Having horses canter around the pitch before kick-off has been a Crusaders institution since the first Super Rugby season in 1996.
But they are being put out to pasture for health and safety reasons when the new $683 million One New Zealand Te Kaha Stadium opens with the Crusaders’ first Super Rugby game there on Friday week.
Unlike the All Blacks’ haka, which has motivational properties and an intimidation factor, the Crusaders horse play is for punters’ pleasure only.
Crusaders players - corralled in their dressing room before kick-off - rarely saw the passing equine parade.
But, hearing thundering hooves skirt Lancaster Park or Apollo Projects stadium was part of the boyhood match-day experience for home-grown Crusaders like Dallas McLeod - raised in Methven, a harness racing breeding ground.
“Thinking back to when I was a young fella, it was always a big part of it,’’ McLeod said of the horses’ cavalcade.
“As much of a shame it is, it’s [about] health and safety. There’s not much we can do about it.
“But it will always be a big part of the Crusaders’ legacy.”
The horses have been survivors.
In the early years, the riders were chain mail-clad and wielded swords. But that imagery was sensibly jettisoned in 2019 after the Christchurch mosque shootings because of sensitivities around any perceived analogy to the anti-Muslim Crusades of the Middle Ages.
But the horses - steered by riders in Swanndri-style back-country garb - were retained because of their popularity.
Some supporters have watched the horses for 30 years yet never seemed to tire of their plodding presence.
The crowd gave the faithful steeds a standing ovation as they loped at the last game at Apollo Projects Stadium a fortnight ago.
Perhaps the punters sensed they were watching the final furlongs of a much-loved tradition. It certainly seemed there was an extra spring in the beasts’ step to mark the end of the Apollo era.
Sometimes the horses have provided unscheduled entertainment - like in 2008, when an animal spooked by Super Rugby final fireworks broke loose and did a few laps of Lancaster Park with its handlers in pursuit.
Every sporting team needs a mascot.

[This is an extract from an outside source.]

-0.796 2.255", "F 1.262 -2.925 -0.078", "O -0.429 2.614 -1.782", "O -1.416 0.231 -2.699", "O -1.178 2.295 0.889", "H -1.333 1.342 1.034", "H 3.766 -0.878 -1.660", "H 1.854 -0.948 -3.143", "H 2.297 1.033 -1.826", "H 0.939 -1.372 3.142", "H 3.097 -0.763 2.259", "H 1.314 0.861 2.269", "H -2.184 -2.157 2.924", "H -1.986 0.071 3.466", "H -3.805 -0.659 2.252", "H -0.744 1.774 -2.202", "H 0.537 2.576 -1.849", "H -0.958 -0.175 -3.451", "H -1.134 -0.295 -1.912", "H -1.172 -0.868 0.403", "H -0.902 2.368 -0.054"], "saddle 3": ["O -0.012 0.870 1.519", "Si -0.845 1.591 0.307", "Si -3.075 0.822 0.163", "Si 0.427 1.699 -1.683", "Si -0.895 -1.975 -1.462", "F -0.974 3.152 0.808", "O 0.540 -1.595 1.253", "O 2.811 1.377 1.413", "O 3.182 -1.357 0.878", "H 0.181 -0.149 1.465", "H -3.158 -0.642 0.392", "H -3.883 1.506 1.211", "H -3.666 1.142 -1.163", "H -0.444 1.923 -2.866", "H 1.381 2.838 -1.587", "H 1.207 0.452 -1.884", "H -1.506 -0.702 -2.012", "H -2.075 -2.917 -1.543", "H -0.060 -2.425 -2.639", "H 0.135 -2.203 1.891", "H -0.052 -1.805 0.156", "H 1.841 1.327 1.530", "H 3.057 0.444 1.222", "H 3.668 -1.831 1.569", "H 2.218 -1.540 1.062"]}, "run_times": ["search by a learned potential (OrbMol-v2) plus a model of solvation (25 atoms): 756 s on 32 vCPUs (AMD EPYC).", "convergence of saddles, with the descents to their ends, by B3LYP-D4 in C-PCM water, in PySCF, 5 runs (25 atoms): 587 to 856 s each on 8 vCPUs (AMD EPYC).", "relaxation of the lowest candidates by B3LYP-D4 in C-PCM water, in PySCF, 4 runs (25 atoms): 330 to 433 s each on 8 vCPUs (AMD EPYC).", "vibrations by B3LYP-D4 in C-PCM water, in PySCF, 9 runs (15 to 25 atoms): 125 to 902 s each on 16 vCPUs (AMD EPYC, Intel Xeon).", "search by a learned potential (OrbMol-v2) plus a model of solvation, 3 runs (10 to 15 atoms): 21 to 170 s each on 16 vCPUs (AMD EPYC, Intel Xeon).", "relaxation of the lowest candidates by B3LYP-D4 in C-PCM water, in PySCF, 5 runs (2 to 15 atoms): 12 to 149 s each on 4 vCPUs (AMD EPYC, Intel Xeon).", "vibrations by B3LYP-D4 in C-PCM water, in PySCF, 4 runs (2 to 12 atoms): 7 to 212 s each on 4 vCPUs (AMD EPYC, Intel Xeon).", "search by a learned potential (OrbMol-v2) plus a model of solvation, 2 runs (2 to 5 atoms): 11 to 16 s each on 4 vCPUs (AMD EPYC).", "def2-TZVPD single points in PySCF, in four functionals in SMD water, and in ωB97M-V also in C-PCM and a vacuum, 13 runs (2 to 25 atoms): 11 to 897 s each on 4 vCPUs (AMD EPYC, Intel Xeon)."]}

Canterbury rugby fans are eternally grateful that Larry the Lamb has thus far avoided the metaphorical march to the freezing works.

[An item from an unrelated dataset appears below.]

"cell": [[8.707596, -2.902532, 0.0], [2.902532, 8.707596, 0.0], [2.322026, 1.161013, 21.199068]], "positions": [[11.021211, 4.079211, 16.88076], [5.206446, 4.1582, 17.155065], [5.296016, 6.994522, 17.153913], [2.237293, 1.16633, 17.154943], [11.03289, 1.100667, 17.155405], [12.455213, 5.500447, 19.139728], [6.668747, 5.534104, 19.210138], [9.58926, 2.657854, 19.149111], [3.795747, 2.606173, 19.139265], [3.732892, 5.552141, 19.139755], [-0.008127, 0.016319, 0.010571], [8.709951, 0.014754, 0.010355], [8.705249, 2.922838, 0.026208], [5.210651, 4.075877, 21.194002], [2.883923, 5.822948, 0.010787], [1.460686, 1.498269, 2.080482], [10.183007, 1.446574, 2.080455], [10.120153, 4.392542, 2.080945], [4.32664, 4.340861, 2.071099], [7.247153, 1.464611, 2.010072], [2.894688, 2.919504, 4.33945], [2.883009, 5.898048, 4.064805], [11.678607, 5.832385, 4.065267], [8.619883, 0.004194, 4.066297], [8.709453, 2.840515, 4.065145], [4.288993, 7.327638, 14.664679], [9.570921, -0.274099, 14.938984], [9.044217, 3.734495, 14.664339], [11.366513, 2.102775, 14.664801], [4.868726, 3.152711, 14.665831], [9.279566, 1.719918, 12.680479], [2.859581, 2.92118, 12.670633], [11.018485, 4.080808, 12.609606], [4.670999, 5.236505, 12.680016], [12.765568, 6.440314, 12.679989], [11.311748, 2.048092, 10.610105], [4.931215, 3.218429, 10.609889], [4.352328, 7.274881, 10.625742], [9.563571, -0.276166, 10.594468], [8.984685, 3.780286, 10.610321], [4.636334, 5.278797, 8.539731], [1.150331, 0.558401, 8.540221], [9.2449, 1.762211, 8.540194], [2.897414, 2.917907, 8.610604], [11.056318, 4.077535, 8.549577], [9.626907, -0.328923, 6.555531], [9.047174, 3.846004, 6.554379], [2.549387, 4.89594, 6.555409], [4.871683, 3.26422, 6.555871], [4.344979, 7.272814, 6.281226], [5.216147, 1.176679, 16.88076], [11.01151, 7.060732, 17.155065], [8.198548, 1.189458, 17.153913], [8.042357, 4.068862, 17.154943], [8.130358, 6.905731, 17.155405], [6.650149, 2.597915, 19.139728], [9.571279, -0.27096, 19.210138], [6.686728, 8.462918, 19.149111], [9.600811, 5.508705, 19.139265], [6.635424, -0.252923, 19.139755], [5.796937, 2.918851, 0.010571], [5.807419, 5.819818, 0.010355], [2.900185, 0.020306, 0.026208], [11.015715, 6.978409, 21.194002], [5.786455, 0.017884, 0.010787], [7.26575, 4.400801, 2.080482], [7.280475, 7.251638, 2.080455], [4.315089, 1.49001, 2.080945], [7.229172, -1.464203, 2.071099], [4.344621, 7.269675, 2.010072], [8.699752, 5.822036, 4.33945], [5.785541, 0.092984, 4.064805], [5.873543, 2.929853, 4.065267], [5.717351, 5.809258, 4.066297], [2.904389, -0.062017, 4.065145], [7.191525, 1.522574, 14.664679], [6.668389, 5.530965, 14.938984], [3.239153, 0.831963, 14.664339], [8.463981, 7.907839, 14.664801], [10.67379, 6.055243, 14.665831], [6.377034, 7.524982, 12.680479], [8.664645, 5.823712, 12.670633], [5.213421, 1.178276, 12.609606], [7.573531, -0.568559, 12.680016], [6.960504, 3.537782, 12.679989], [5.506684, -0.85444, 10.610105], [10.736279, 6.120961, 10.609889], [7.25486, 1.469817, 10.625742], [6.661039, 5.528898, 10.594468], [3.179621, 0.877754, 10.610321], [7.538866, -0.526267, 8.539731], [6.955395, 3.460933, 8.540221], [6.342368, 7.567275, 8.540194], [8.702478, 5.820439, 8.610604], [5.251254, 1.175003, 8.549577], [6.724375, 5.476141, 6.555531], [3.24211, 0.943472, 6.554379], [5.451919, -0.909124, 6.555409], [10.676747, 6.166752, 6.555871], [7.247511, 1.46775, 6.281226]]}}, {"cell": "Σ5(100) twist boundary with one Bi", "site": "in place of one Ag, 0.0 Å from site 2, 12 neighbours at 3.06–3.14 Å and the next at 4.03", "energy_from_the_grain_eV": -0.562, "k_mesh": [4, 4, 2], "energy_eV": -765196.1573254989, "stress_GPa": [[0.5181, -0.0296, 0.0225], [-0.0296, 0.5635, 0.0036], [0.0225, 0.0036, -0.3181]], "total_site_moment_bohr_magnetons": 0.0, "start_made_by": "relaxation in the learned potential PET-OMat", "start_angstrom": {"symbols": ["Ag", "Ag", "Ag", "Ag", "Ag", "Ag", "Ag", "Ag", "Ag", "Ag", "Ag", "Ag", "Ag", "Ag", "Ag", "Ag", "Ag", "Ag", "Ag", "Ag", "Ag", "Ag", "Ag", "Ag", "Ag", "Ag", "Ag", "Ag", "Ag", "Ag", "Ag", "Ag", "Ag", "Ag", "Ag", "Ag", "Ag", "Ag", "Ag", "Ag", "Ag", "Ag", "Ag", "Ag", "Ag", "Ag", "Ag", "Ag", "Ag", "Ag", "Bi", "Ag", "Ag", "Ag", "Ag", "Ag", "Ag", "Ag", "Ag", "Ag", "Ag", "Ag", "Ag", "Ag", "Ag", "Ag", "Ag", "Ag", "Ag", "Ag", "Ag", "Ag", "Ag", "Ag", "Ag", "Ag", "Ag", "Ag", "Ag", "Ag", "Ag", "Ag", "Ag", "Ag", "Ag", "Ag", "Ag", "Ag", "Ag", "Ag", "Ag", "Ag", "Ag", "Ag", "Ag", "Ag", "Ag", "Ag", "Ag", "Ag"], "cell": [[8.707596, -2.902532, 0.0], [2.902532, 8.707596, 0.0], [2.322026, 1.161013, 21.199068]], "positions": [[11.02364, 4.084113, 16.889478], [5.215092, 4.250323, 17.143562], [5.290398, 7.032244, 17.167011], [2.157254, 1.179764, 17.146333], [11.065572, 1.119498, 17.172358], [12.441938, 5.51573, 19.169278], [6.673012, 5.542535, 19.233525], [9.612508, 2.657389, 19.179305], [3.779445, 2.651647, 19.211601], [3.745912, 5.578721, 19.167907], [-0.014695, 0.030337, 0.04736], [8.715797, 0.030006, 0.044334], [8.711068, 2.93029, 0.060991], [5.220468, 4.094725, 21.228417],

But the horses are casualties of progress, collateral damage, if you like, of the long-awaited move to Te Kaha.
There simply isn’t the room, in and around the new stadium, for them to operate safely, and downsizing to Shetland ponies wouldn’t quite be the same.
The best marketing minds should be working on a new Crusaders’ emblem, befitting the region.

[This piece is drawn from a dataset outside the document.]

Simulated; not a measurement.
{"formula": "HoErAc2O6", "space_group": "P2_1/c", "property": "band gap", "method": {"name": "HSE06, without phonons or spin–orbit coupling, but for the values that name the coupling", "program": "our DFT code"}, "notes": ["HSE06's band edges were sought on its k-mesh, at points where the ground state's bands lie at or near their edges, and where its own levels pointed to a narrower gap. So a place that symmetry doesn't fix is usually taken from those bands, and is only rough.", "Real 4f levels can lie within the gap, and absorb light below it.", "Coordinates of k are in the reciprocal axes of the conventional cell.", "The remaining notes are on the crystal's structure and ground state.", "Ho and Er are calculated as trivalent, with their 4f electrons held in the core, so those moments and levels are left out. Their PAW files are pslibrary's, regenerated with an added f projector that was set by agreement with VASP.", "The ground state's values with spin–orbit coupling are our DFT code's without it, plus the changes that VASP finds in r²SCAN, since our DFT code can't add it with our PAW files that hold 4f electrons in the core."], "values": {"band_gap_eV": 5.84, "gap_type": "indirect", "valence_top_at": "near k = (0.32, 0.11, −0.36)", "conduction_bottom_at": "Γ", "least_direct_gap_eV": 5.93, "least_direct_gap_at": "Γ", "band_gap_with_spin_orbit_eV": 5.79, "least_direct_gap_with_spin_orbit_eV": 5.87}, "structure": {"cell": {"a": 5.984, "b": 6.135, "c": 10.437, "beta": 124.96}, "sites": [["Ho", "2a", 0, 0, 0], ["Er", "2d", 0.5, 0, 0.5], ["Ac", "4e", 0.2628, 0.0461, 0.75], ["O", "4e", 0.1416, 0.0434, 0.2507], ["O", "4e", 0.2595, 0.7004, 0.0585], ["O", "4e", 0.3593, 0.2017, 0.0588]], "relaxed_in": "r²SCAN", "starting_structure": "a calculated one from the Alexandria database"}, "ground_state": {"method": "r²SCAN", "program": "our DFT code", "energy_above_hull_meV_per_atom": 0, "band_gap_eV": 5.04, "band_gap_with_spin_orbit_eV": 4.99, "magnetic_order_without_4f_moments": "none"}, "notes_on_the_results": {"notes": ["The gap with spin–orbit coupling is HSE06's, less the 0.05 eV that the coupling takes from the gap in VASP's r²SCAN on this structure. That is only an estimate. The least direct gap with it is estimated in the same way. The coupling can't be added in our DFT code, since our PAW files with 4f electrons in the core are only scalar-relativistic."], "on_the_method": {"known_error": "In our tests on crystals other than halides to which it gave 4 to 6 eV, HSE06 missed 14 measured band gaps by 0.4 eV on average, nearly always too narrow, and 28 edges of absorption by as much, either way."}}, "run_times": {"this_property": ["Our DFT code, HSE06 single point with band energies (20 atoms, 24 k-points, bands at 6 k-points): 9.2 min on 32 vCPUs (Intel Xeon)."]}}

The horses aren’t the only quaint Crusaders’ tradition potentially imperilled by the big move.
Seeing hordes of kids run onto the pitch at Apollo has been a heart-warming experience rarely seen in modern sport. They stayed in droves for up to an hour after the last game there to mingle with their heroes. It’s hard to imagine that tradition transferring to Te Kaha - health and safety and pitch preservation, and all.
So the horses will be missed - if not by the stadium staffer tasked with the most odiferous assignment, on the end of a spade.
The tradition could still be revived for pre-season games at less pristine venues where there is space for gallopers to gambol.
That way, as Dallas McLeod declared, the legacy can live on.